By Juliet Martinez
Community members came out in their Sunday best. A brass band played. Pall bearers lifted a black coffin, and all processed through Schenley Park.
But they were celebrating, not mourning. On June 11, those who fought the Mon-Oakland Connector rejoiced in its demise.
Residents of Four Mile Run first learned about the $25 million plan to build a private road for autonomous shuttles linking Oakland to Hazelwood Green in 2015 in a Post-Gazette article. Over the following years, the administration tweaked the plan several times in attempts to placate the opposition, but ill-feeling only grew.
As residents of the low-lying neighborhood fought against the shuttle road, they appealed to PWSA for stormwater mitigation they desperately needed as heavy rainfall repeatedly swept mud, fish and debris down from Panther Hollow Lake, and sewage spewed out of the decrepit sewers into the streets and basements. The Peduto administration said they could have a new storm sewer when they stopped opposing the shuttle road.
Then, in the crowded auditorium of Propel Hazelwood in February of 2022, Mayor Gainey announced the end of the shuttle road project.
On June 11, District 5 Councilperson Barb Warwick, who rose to prominence in the fight against the Mon-Oakland Connector, or MOC, and won her seat in a special election last November, praised the mock funeral as a fun way to make a point.

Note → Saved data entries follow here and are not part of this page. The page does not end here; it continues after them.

With harmonic transition-state theory on rev-vdW-DF2, we obtain for the reaction SiHCH3* → CH3* + SiH* on Ni(111) (remark: this method missed its lab check on barriers) a log10 of the forward rate constant in s⁻¹ (200 °C) of 1.6, a log10 of the forward rate constant in s⁻¹ (300 °C) of 3.5, a log10 of the forward rate constant in s⁻¹ (400 °C) of 4.8 and a log10 of the backward rate constant in s⁻¹ (300 °C, per site at unit coverages) of 7.6.
Calculations on loss of one H atom from adsorbed CH$_{3}$CH$_{2}$CH$_{2}$ to the surface, forming CH$_{3}$CHCH$_{2}$* and H*, on Al-terminated Al$_{3}$Ta(110) with r2SCAN+rVV10//rev-vdW-DF2 (remark: not checked against measurements) yield a reaction energy (each species adsorbed separately) of 0.90 eV.
Calculations on an In atom (bonded to 5 O; 2.63 Å from the defect) at interstitial H (charge +1; as a hydroxyl; nearest metals In at 2.6 Å, In at 2.6 Å, In at 2.6 Å, In at 3.1 Å and In at 3.5 Å) in amorphous In2O3 with HSE06 on r2SCAN geometries (remark: such values missed their lab check, which had only other elements; a learned potential made the glass) yield a quadrupole coupling C_Q of ¹¹⁵In of 215 MHz.
With PBE0-D3(BJ)//ωB97X-D3(BJ), we obtain for the electron-induced heterolytic cleavage CuClBr → CuCl⁺ + Br⁻ in the gas phase (remark: not checked against measurements) a thermochemical threshold energy at 0 K of 9.01 eV.
With DD-RSH-CAM, we obtain for an arsenic substitutional on titanium in rutile titania (#136) a distance from the As atom to its nearest neighbour, O (charge +1) of 1.83 Å, a displacement of the As atom from the lattice site (charge +1) of 0.00 Å, a distance from the As atom to its nearest neighbour, O (charge 0) of 1.82 Å, a displacement of the As atom from the lattice site (charge 0) of 0.04 Å, a distance from the As atom to its nearest neighbour, O (charge -1) of 2.04 Å and a displacement of the As atom from the lattice site (charge -1) of 0.03 Å.
With r2SCAN+rVV10, we obtain for a H monomer on Co(0001) (remark: not checked against measurements) an adsorption energy from the free atom (negative if bound) of -3.022 eV.
With harmonic transition-state theory on rev-vdW-DF2, we obtain for dissociation of adsorbed CH$_{3}$N(CH$_{2}$)CH$_{3}$ into adsorbed CH$_{3}$N(CH)CH$_{3}$ and an adsorbed H atom on Ni-terminated δ-Ni$_{2}$Si(100) (axes b < a < c) (remark: this method missed its lab check on barriers) a log10 of the forward rate constant in s⁻¹ (200 °C) of 5.3, a log10 of the forward rate constant in s⁻¹ (300 °C) of 6.6, a log10 of the forward rate constant in s⁻¹ (400 °C) of 7.5 and a log10 of the backward rate constant in s⁻¹ (300 °C, per site at unit coverages) of 8.3.
Calculations on MoO2Cl2 adsorbed on a full inhibitor layer of pyridine (bound by pyridine → C5H4N* + H*; 3.8 per nm²), less one molecule per cell, on bare C54-phase TiSi$_{2}$(001) (1.57 nm² of surface per supercell) with r2SCAN+rVV10 (remark: the slab has a lower form) yield a shortest distance from the molecule's Mo to an inhibitor's N of 2.31 Å, a shortest distance from the molecule's Mo to an inhibitor's C of 2.22 Å, a shortest distance from the molecule's O to the surface's Ti of 1.90 Å, a height of the precursor's Mo above the undisturbed layer's top heavy atom of -0.9 Å and a net Bader charge of the adsorbed molecule of -0.94 e.
Calculations on In diffusion along the Σ9 (221)[1-10] symmetric tilt grain boundary in fcc Cu with r2SCAN (remark: this method missed its lab check) yield a migration barrier of the pair of substitutional In and a vacancy on Cu sites (along [1-10]) of 0.87 eV and a migration barrier of the In interstitial or interstitialcy (along [1-10]) of 0.52 eV.
With B2GP-PLYP-D3(BJ)//ωB97X-D3(BJ), we obtain for the dissociative attachment process e + GeFI → I + GeF⁻ in the gas phase (remark: not checked against measurements) a thermochemical threshold energy at 0 K of 1.98 eV.
Calculations on a WSe$_{2}$/MoSe$_{2}$/WSe$_{2}$ trilayer with AbA CaC AbA stacking (sites labeled bottom to top, uppercase for anions and lowercase for cations, strained to the same lattice parameter) with r2SCAN+rVV10 (remark: not checked against measurements) yield a lattice constant of 3.303 Å, a biaxial strain of the WSe2 layer of -0.01 %, a biaxial strain of the MoSe2 layer of 0.02 %, an interlayer binding energy (per interface) of 21.58 meV/Å², an electrostatic potential step (vacuum above minus below) of 0.0 mV and an out-of-plane 2D polarization (positive upward) of 0.000 pC/m.
Calculations on S substitutional at the Se site of freestanding single-layer 1T-ZrSe$_{2}$ with HSE06 yield a most stable charge with Fermi level in mid gap of 0.00 e and an only stable charge of 0.00 e.
Calculations on a 5-layer stack of InSe in AbbA CaaC AbbA CaaC AbbA stacking (site letters run upward through the stack, cations lowercase and anions uppercase) with HSE06-D3(BJ) on r2SCAN+rVV10 geometries (remark: not checked against measurements) yield an electrostatic potential step (vacuum above minus below) of 0.0 mV and an out-of-plane 2D polarization (positive upward) of 0.000 pC/m.
Calculations on a two-atom system of uncharged Ti and Ir in free space (lowest electronic state found, relative to the separated-atom limit) with scalar-relativistic PBE0 (remark: not checked against measurements) yield an interaction energy (0.7 Å apart) of 678.2 eV, an interaction energy (0.8 Å apart) of 385.4 eV and an interaction energy (0.9 Å apart) of 223.8 eV.
With r2SCAN, we obtain for a Zn atom (neighbours O at 1.93, 2.04 and 2.08 Å; H at 1.58 Å; nearest metal Ga at 2.92 Å; 1.58 Å from the defect) at an O vacancy holding one H (charge -1; as H on metal; the missing O was bonded to 2 Ga and 1 Zn; nearest metals Zn at 1.9 Å, Ga at 2.0 Å, Ga at 2.7 Å, Ga at 3.2 Å and In at 3.4 Å) in amorphous 1:3:2 indium-gallium-zinc oxide (remark: not checked against measurements; a learned potential made the glass; metals trap two of the electrons, and in HSE06 such forms are almost never as stable as charge +1; without the cell's charged background, about 0.2 eV higher per unit of positive charge; with the core hole its sign may differ) an initial-state Zn 1s binding-energy shift (relative to its element's mean in the defect-free film) of 0.35 eV and an initial-state Zn 1s binding-energy shift (relative to the same atom without the defect) of 0.29 eV.
With PBEsol, we obtain for LaRh$_{3}$ (#166) (after r2SCAN structural relaxation) a ballistic conductance per area (across the (0001) plane) of 0.521 ×10¹⁵ S/m², a ballistic conductance per area (across the (10-10) plane) of 0.622 ×10¹⁵ S/m², a ballistic conductance per area (across the (11-20) plane) of 0.637 ×10¹⁵ S/m² and a ballistic conductance per area (across the (10-11) plane) of 0.616 ×10¹⁵ S/m².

“It underscores how important it is for city government – or any government – when trying to find a solution to an issue, they should ask the people who the issue has affected first,” she said, “instead of creating a solution and trying to fit it onto the community.”
Organizer Ray Gerard, whom Homepage readers may know as a contributing writer and photographer, gave this speech. It has been trimmed lightly for length.
Hi everyone and thank you all for being here today. My name is Ray and I am one of many who fought back against the community-erasing roadway project the former Mayor’s administration and his partners in the private sector aggressively pursued. We are here for a celebration of community and to – once and for all – bury the Mon-Oakland Connector.
They said the roadway was inevitable. They said there’s way too much money behind it – “You’ll never win!” – and the people pushing for it were too powerful. They said it was a done deal.
We knew it would be a long and arduous journey. And there were times we felt like we should just give up. But then what? After our communities are invaded and occupied by hostile forces, where shall we go?
A good friend of mine likes to say that when you have a problem, you always have a choice. You can do something, or you can do nothing. If you do something, you don’t know how it’s going to turn out. But if you do nothing, you know exactly how it’s going to turn out.
Not only did we all choose to do something, we did all the things. We had to. We weren’t invited to the decision-making table, so we brought our own chairs. We organized, we reached consensus and we said “No.” We formed a multi-community coalition of allies, demanding transparency, accountability and a true democratic process.
We formed a fleet of community protectors and park protectors, and we fought back against powerful forces trying to erase us in the name of progress. CMU, the University of Pittsburgh, the foundations and others had a plan. They always have a plan.
So, we made a plan and we took ’em all on. We identified the real needs of our communities and created the Our Money, Our Solutions development and transportation plan. Many of the needs listed there have been or are in the process of being implemented (see Page 1).
You see, we had a refuge the Cylon-builders know nothing about: the power of the people.
Because the power of the people is always stronger than the people in power. When we fight, we win! And thanks to many of you, we were victorious in the Battle of Four Mile Run.
The activist Harvey Milk said if you want to change the world, begin in your own neighborhood. And since this began, I’ve said many times over: The Run is ground zero for democracy.
Today, I say democracy from the ground up shall become our new normal in Pittsburgh. Democracy out there begins here.
Whatever neighborhood you’re from, you have the power to build a democratic system from the ground up. You can and you should organize, reach consensus in your communities and speak truth to power.
You can and should say no to closed-door decision-making and back-door dealmaking attempting to force you out and erase whole communities for profit. You can and should decide your own future. And yes, you can run for public office – like City Council – and win and be a true representative of the people in your district.
Let the Battle of Four Mile Run be an example of people power over profiteers and set a precedent for true community-driven development.
There are way too many people and groups and organizations to thank individually, so I’m just going to say: Thank you all so very, very much. No matter what part you played, no matter how big or small, it was important.
Take one little thing out of the equation and maybe there’s a different result.
So, I’m going to end with a promise and an invitation. I promise you today, as I promised my fellow Road Warriors in 2015: We will defend our communities. We will protect Schenley Park. And we will never allow any type of roadway to be built through this valley going forward, ever. What say you? Will you join me today in that pledge? So say we all!